There are a lot of different factors that can determine how much you need to put down as a deposit for a mortgage. In this guide, we will cover the different types of mortgages and how much is required as an initial deposit for each type.
Different types of mortgages
Repayment mortgages
Also known as a capital and interest mortgage, repayment mortgages are usually paid back in monthly instalments and the payments cover the money you have borrowed as well as interest on how much capital you have left over. Once your mortgage term is up, you’ll have paid off the interest loan in full meaning you will only have the capital left to pay.
Interest-only mortgages
With an interest-only mortgage, you only repay the interest on the mortgage loan – you don’t actually pay off any of the mortgage. Usually, interest-only mortgages offer lower monthly repayments but will only cover the interest on the loan. At the end of the term, you will then have to pay off the total amount.
Fixed rate mortgages
With a fixed rate mortgage, your interest rate will stay the same for the duration of your initial loan period, which is usually between 1 and 10 years. After the initial loan period ends, your rate will be changed to the default standard variable rate of your lender.
Standard variable rate (SVR) mortgages
An SVR is the default interest rate set individually by the lender. The rate is decided by the lender and they are free to adjust it at any point. SVR mortgages aren’t actually offered out by lenders, however once a mortgage deal has expired or is in its out of deal period, they are often automatically switched over to SVR mortgages.
Discounted rate mortgages
This is a variation of an SVR mortgage, where the lender offers a discounted rate over a certain period of time. It is a variable rate however, so the amount you pay each month is subject to change if the lender changes their SVR.
Tracker mortgages
This is a type of variable rate that is subject to change each month. Tracker mortgage rates follow a specific interest rate that will determine what you pay each month. The benefit of this can vary however, as the base rate the tracker mortgage is based off can go up or down, which means your interest rate can also go up or down.
Capped rate mortgages
Capped rate mortgages are variable; however, they have a cap on how high the interest rate can rise. The interest rates on capped rate mortgages are typically higher than tracker mortgages but they aren’t subject to change.
Flexible mortgages
Flexible mortgages offer you the flexibility to be able to overpay or under pay on your monthly repayments. However, because of this, the interest rates are usually higher.
Offset mortgages
An offset mortgage is a type of flexible mortgage that allows you to pay off larger sums in order to pay less interest. With an offset mortgage, you can link a current or savings account with your lender, which is then used to make reductions on the amount of interest you are charged.
How much deposit do you need for a mortgage?
The exact amount needed for a deposit can vary depending on what is offered by the lenders.
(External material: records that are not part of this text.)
Computed values

* amorphous Al2O3 on amorphous InGaZnO4, Ga atom (bonded to 4 O at 1.81 to 1.92 Å; 3.4 Å into the amorphous InGaZnO4 from the interface) in a stack: PBEsol ΔSCF on HSE06 geometries (remark: atoms' shifts narrowly missed their lab check; one small model of the interface) core-level Ga 2p binding-energy shift (relative to the mean line inside the amorphous InGaZnO4) -0.13 eV, initial-state part of the Ga 2p shift (relative to the mean line inside the amorphous InGaZnO4) -0.12 eV, final-state (screening) part of the Ga 2p shift (relative to the mean line inside the amorphous InGaZnO4) -0.01 eV
* a-InGaZnO<sub>4</sub> at a low density of 5.24 g/cm³, Ga atom (neighbours O at 1.81, 1.81, 1.85 and 1.94 Å; nearest metal Zn at 3.02 Å; 2.34 Å from the defect) at interstitial H (charge +1; as a hydroxyl; nearest metals Ga at 2.3 Å, Zn at 2.6 Å, In at 2.6 Å, Zn at 3.1 Å and Zn at 3.4 Å): HSE06 ΔSCF on r²SCAN geometries (remark: not checked against measurements; a learned potential made the glass; without the cell's charged background, about 0.2 eV higher per unit of positive charge) core-level Ga 2p binding-energy shift (relative to its element's mean in the defect-free film) -0.02 eV
* amorphous Ga-Zn oxide (Ga:Zn = 2:1), Ga atom (with a share of the trapped electrons; neighbours O at 1.88, 1.92 and 1.93 Å; nearest metal Zn at 2.35 Å; 3.33 Å from the defect) at interstitial H (charge -1; as a hydroxyl; nearest metals Ga at 2.4 Å, Zn at 2.4 Å, Ga at 2.7 Å, Ga at 2.9 Å and Ga at 2.9 Å): LAK ΔSCF on r²SCAN geometries (remark: not checked against measurements; a learned potential made the glass; metals trap two of the electrons, and in HSE06 such forms are almost never as stable as charge +1; includes a lasting rearrangement of the glass; without the cell's charged background, about 0.2 eV higher per unit of positive charge) core-level Ga 2p binding-energy shift (relative to its element's mean in the defect-free film) -0.80 eV
* amorphous 1:1:2 indium-gallium-zinc oxide, Ga atom (neighbours O at 1.77, 1.78 and 1.83 Å; nearest metal Ga at 2.90 Å; 2.96 Å from the defect) at an O vacancy (charge +2; the missing O was bonded to 1 In, 1 Ga and 2 Zn; nearest metals Zn at 2.4 Å, In at 2.5 Å, Zn at 2.7 Å, Zn at 2.9 Å and Ga at 3.0 Å): HSE06 ΔSCF on r²SCAN geometries (remark: not checked against measurements; a learned potential made the glass; includes a lasting rearrangement of the glass; without the cell's charged background, about 0.2 eV higher per unit of positive charge) core-level Ga 2p binding-energy shift (relative to its element's mean in the defect-free film) 1.15 eV
* amorphous InGaZnO<sub>4</sub> with an amorphous SiO<sub>2</sub> overlayer (model #2), Ga atom (bonded to 4 O at 1.82 to 1.87 Å; 2.3 Å from the defect's centre; 3.5 Å into the amorphous InGaZnO4 from the interface) at interstitial H (charge +1; 5.0 Å into the amorphous InGaZnO4 from the interface) in a stack: HSE06 ΔSCF (remark: atoms' shifts narrowly missed their lab check; one small model of the interface; includes a wider rearrangement of the stack) core-level Ga 2p binding-energy shift (relative to the mean line inside the amorphous InGaZnO4 without the defect) 0.32 eV
* amorphous In-Ga-Zn oxide (In:Ga:Zn = 3:1:1), Ga atom (with a share of the trapped electrons; neighbours O at 1.85, 1.87 and 1.98 Å; nearest metal In at 2.67 Å; 4.91 Å from the defect) at an O vacancy holding one H (charge -1; as H on metal; the missing O was bonded to 3 In and 1 Ga; nearest metals Ga at 1.7 Å, In at 2.4 Å, In at 2.6 Å, In at 2.9 Å and In at 3.4 Å): r²SCAN ΔSCF (remark: not checked against measurements; a learned potential made the glass; it may ionize in a larger cell; metals trap two of the electrons, and in HSE06 such forms are almost never as stable as charge +1; includes a lasting rearrangement of the glass; without the cell's charged background, about 0.2 eV higher per unit of positive charge) core-level Ga 2p binding-energy shift (relative to its element's mean in the defect-free film) -0.83 eV
* amorphous 5:1:3 indium-gallium-zinc oxide, Ga atom (neighbours O at 1.80, 1.86 and 1.87 Å; H at 1.70 Å; nearest metal In at 2.95 Å; 1.7 Å from the defect) at an O vacancy holding one H (charge +1; as H on metal; the missing O was bonded to 2 In, 1 Ga and 1 Zn; nearest metals Ga at 2.0 Å, In at 2.3 Å, In at 2.5 Å, Zn at 2.5 Å and In at 3.4 Å): r²SCAN ΔSCF (remark: not checked against measurements; a learned potential made the glass; without the cell's charged background, about 0.2 eV higher per unit of positive charge) core-level Ga 2p binding-energy shift (relative to its element's mean in the defect-free film) 0.25 eV
* CuAu-I ordered In<sub>0.5</sub>Ga<sub>0.5</sub>As (#115), antisite arsenic on the gallium sublattice, In and Ga in alternate (001) planes (the real alloy is mostly random), charge 0, atom: Ga with 4 As at 2.44 to 2.48 Å, 4.3 Å from the defect: PBEsol ΔSCF on r²SCAN geometries (remark: such values missed their lab check, which had only other elements; one k-point can split like atoms by about 0.3 eV) core-level Ga 2p binding-energy shift (relative to the perfect crystal) -0.08 eV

Usually, lenders ask for at deposit of at least 5% of a property’s value, however they usually ask for 10% or 15%. Deposits usually always work in brackets of 5%, so for example, if you have 8% of a property value to put down, you will still only qualify for the 5% deposit plan so you are better off saving up for 10% to move into that bracket.
Let’s take a look at an example of how much deposit you would need if you wanted to purchase a property with a value of £150,000:
- 5% Deposit – £7,500
- 10% Deposit – £15,000
- 15% Deposit – £22,500
Understanding Loan To Value (LTV)
Loan to Value (LTV) is the lenders way of figuring out how much money they need to lend you to cover the cost of the property. The LTV will be the opposite of your deposit percentage. For example, if you put down a 10% deposit, your LTV will be 90%
What is the minimum deposit I need for a house in the UK?
The minimum deposit required is usually 5% of the property value, however putting down a lower deposit will mean you have to pay back your loan at a higher interest rate.
Although they are very rare, it is also possible to get a 100% mortgage with 0 deposit. The only form of 100% mortgages currently available are guarantor mortgages, which require a family member who already owns their own home to put their name on your mortgage. By doing this, they are putting their own property or savings at risk if you miss your mortgage repayments.
Is it worth saving a bigger deposit?
If it is possible for you to save a bigger deposit, then the answer is almost always yes. There are many benefits to saving up a bigger deposit which include some of the following:
- Better Mortgage Deals – The bigger deposit that you put down, the lower your interest rate will be. If you put down a larger deposit, it is less risky for the mortgage lender so they will offer you a lower interest rate.
- Cheaper Monthly Repayments – If you put down a bigger initial deposit, you will have smaller monthly repayments as the loan you have taken out will be smaller.
- Bigger Buying Budget – If you are able to save up a bigger deposit, it will open you up to being able to purchase a more valuable property. It is worth noting that lenders will typically offer you a mortgage loan worth four and a half times your annual salary. If the loan doesn’t cover the cost of the property, then having a bigger deposit can make up the difference.
- Improved Chance of Being Accepted – Lenders will always conduct a background credit check on you and make a judgement whether you will be able to afford the repayment plan should you be offered a loan. If you put down a bigger deposit, the repayment amounts will be lower so there is more of a chance lenders will agree you are going to be able to make the monthly repayments.